### [Task to complete]
Look through the records below for the line holding "We ran DFT (PBEsol) on InAlP2". Write it out exactly, with each following line through the line holding "We ran DFT (PBE) on potassium".

Dataset entries:
============================================================

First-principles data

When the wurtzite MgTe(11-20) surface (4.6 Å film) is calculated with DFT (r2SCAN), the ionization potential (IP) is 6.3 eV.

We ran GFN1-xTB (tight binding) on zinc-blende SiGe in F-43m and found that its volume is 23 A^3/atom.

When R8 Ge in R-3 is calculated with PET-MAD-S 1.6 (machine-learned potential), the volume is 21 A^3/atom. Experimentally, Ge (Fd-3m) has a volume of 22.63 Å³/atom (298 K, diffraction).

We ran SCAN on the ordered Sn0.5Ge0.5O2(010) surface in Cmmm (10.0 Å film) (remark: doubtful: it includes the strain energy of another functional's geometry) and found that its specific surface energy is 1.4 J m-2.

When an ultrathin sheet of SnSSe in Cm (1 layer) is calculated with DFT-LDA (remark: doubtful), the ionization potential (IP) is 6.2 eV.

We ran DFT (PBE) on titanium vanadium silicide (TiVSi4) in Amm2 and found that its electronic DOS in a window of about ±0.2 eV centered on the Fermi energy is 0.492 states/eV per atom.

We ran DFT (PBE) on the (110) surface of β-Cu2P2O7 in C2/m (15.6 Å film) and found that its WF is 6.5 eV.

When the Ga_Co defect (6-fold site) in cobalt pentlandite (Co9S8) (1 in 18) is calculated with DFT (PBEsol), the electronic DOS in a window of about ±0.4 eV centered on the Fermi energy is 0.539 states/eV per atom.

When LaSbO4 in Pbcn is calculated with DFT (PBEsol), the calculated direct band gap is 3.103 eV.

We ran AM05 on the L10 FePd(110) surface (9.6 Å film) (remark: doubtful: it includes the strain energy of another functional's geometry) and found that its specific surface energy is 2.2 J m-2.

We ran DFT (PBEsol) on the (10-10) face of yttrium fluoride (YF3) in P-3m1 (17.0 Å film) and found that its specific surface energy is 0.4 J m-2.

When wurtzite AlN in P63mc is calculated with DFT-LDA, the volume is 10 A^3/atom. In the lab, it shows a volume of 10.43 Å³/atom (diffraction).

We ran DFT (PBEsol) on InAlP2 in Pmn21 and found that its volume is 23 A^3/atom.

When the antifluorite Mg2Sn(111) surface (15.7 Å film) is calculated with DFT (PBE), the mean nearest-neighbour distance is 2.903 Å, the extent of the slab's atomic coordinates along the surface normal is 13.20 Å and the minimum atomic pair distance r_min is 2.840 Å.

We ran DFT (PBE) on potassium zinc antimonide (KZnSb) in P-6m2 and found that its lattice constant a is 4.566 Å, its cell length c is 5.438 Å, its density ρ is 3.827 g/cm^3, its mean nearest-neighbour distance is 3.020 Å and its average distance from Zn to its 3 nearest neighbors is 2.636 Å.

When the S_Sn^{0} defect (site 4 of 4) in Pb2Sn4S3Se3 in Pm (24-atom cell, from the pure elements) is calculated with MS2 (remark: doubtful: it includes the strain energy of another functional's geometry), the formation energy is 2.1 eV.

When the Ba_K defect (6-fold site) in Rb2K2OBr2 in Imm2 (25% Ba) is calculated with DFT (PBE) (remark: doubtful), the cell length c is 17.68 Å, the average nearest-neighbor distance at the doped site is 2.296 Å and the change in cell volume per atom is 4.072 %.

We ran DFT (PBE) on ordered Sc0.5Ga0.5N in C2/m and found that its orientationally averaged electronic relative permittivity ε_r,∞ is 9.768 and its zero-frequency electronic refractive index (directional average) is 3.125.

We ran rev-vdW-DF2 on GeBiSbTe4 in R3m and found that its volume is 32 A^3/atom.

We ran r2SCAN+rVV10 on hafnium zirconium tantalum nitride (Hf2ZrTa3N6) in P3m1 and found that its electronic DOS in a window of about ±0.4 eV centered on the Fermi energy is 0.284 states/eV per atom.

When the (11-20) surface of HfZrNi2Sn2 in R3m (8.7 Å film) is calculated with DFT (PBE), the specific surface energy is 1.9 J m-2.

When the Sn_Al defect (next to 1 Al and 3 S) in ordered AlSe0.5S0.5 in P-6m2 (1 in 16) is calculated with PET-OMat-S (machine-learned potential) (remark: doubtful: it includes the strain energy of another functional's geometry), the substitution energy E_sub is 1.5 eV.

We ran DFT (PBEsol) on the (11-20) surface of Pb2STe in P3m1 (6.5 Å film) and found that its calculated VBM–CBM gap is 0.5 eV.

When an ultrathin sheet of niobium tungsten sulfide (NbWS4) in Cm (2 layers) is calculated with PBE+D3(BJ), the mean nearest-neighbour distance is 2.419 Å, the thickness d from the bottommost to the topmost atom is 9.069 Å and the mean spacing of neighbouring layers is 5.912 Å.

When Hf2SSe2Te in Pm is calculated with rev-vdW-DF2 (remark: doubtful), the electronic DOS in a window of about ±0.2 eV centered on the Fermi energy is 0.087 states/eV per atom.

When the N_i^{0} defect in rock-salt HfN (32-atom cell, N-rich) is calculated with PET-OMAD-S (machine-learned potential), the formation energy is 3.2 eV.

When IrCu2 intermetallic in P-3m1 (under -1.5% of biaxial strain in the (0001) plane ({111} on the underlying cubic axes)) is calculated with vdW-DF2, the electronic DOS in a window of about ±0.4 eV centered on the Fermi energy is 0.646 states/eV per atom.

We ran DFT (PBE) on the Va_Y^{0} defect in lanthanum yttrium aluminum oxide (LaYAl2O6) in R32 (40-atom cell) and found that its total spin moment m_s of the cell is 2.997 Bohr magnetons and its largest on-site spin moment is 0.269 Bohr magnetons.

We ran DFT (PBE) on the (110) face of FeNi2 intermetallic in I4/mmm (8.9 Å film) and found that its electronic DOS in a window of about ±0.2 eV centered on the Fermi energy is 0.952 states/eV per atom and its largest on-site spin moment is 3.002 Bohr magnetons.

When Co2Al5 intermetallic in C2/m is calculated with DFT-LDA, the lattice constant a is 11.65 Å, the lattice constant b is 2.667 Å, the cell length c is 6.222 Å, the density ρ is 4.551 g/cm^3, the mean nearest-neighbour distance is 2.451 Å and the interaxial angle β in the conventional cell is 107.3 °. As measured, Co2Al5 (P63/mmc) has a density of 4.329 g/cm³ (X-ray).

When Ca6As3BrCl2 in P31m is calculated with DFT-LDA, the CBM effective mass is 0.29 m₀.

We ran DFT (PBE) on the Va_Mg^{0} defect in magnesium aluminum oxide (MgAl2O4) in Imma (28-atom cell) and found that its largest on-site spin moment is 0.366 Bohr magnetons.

============================================================

### [Reply to the exercise]
We ran DFT (PBEsol) on InAlP2 in Pmn21 and found that its volume is 23 A^3/atom.

When the antifluorite Mg2Sn(111) surface (15.7 Å film) is calculated with DFT (PBE), the mean nearest-neighbour distance is 2.903 Å, the extent of the slab's atomic coordinates along the surface normal is 13.20 Å and the minimum atomic pair distance r_min is 2.840 Å.

We ran DFT (PBE) on potassium zinc antimonide (KZnSb) in P-6m2 and found that its lattice constant a is 4.566 Å, its cell length c is 5.438 Å, its density ρ is 3.827 g/cm^3, its mean nearest-neighbour distance is 3.020 Å and its average distance from Zn to its 3 nearest neighbors is 2.636 Å.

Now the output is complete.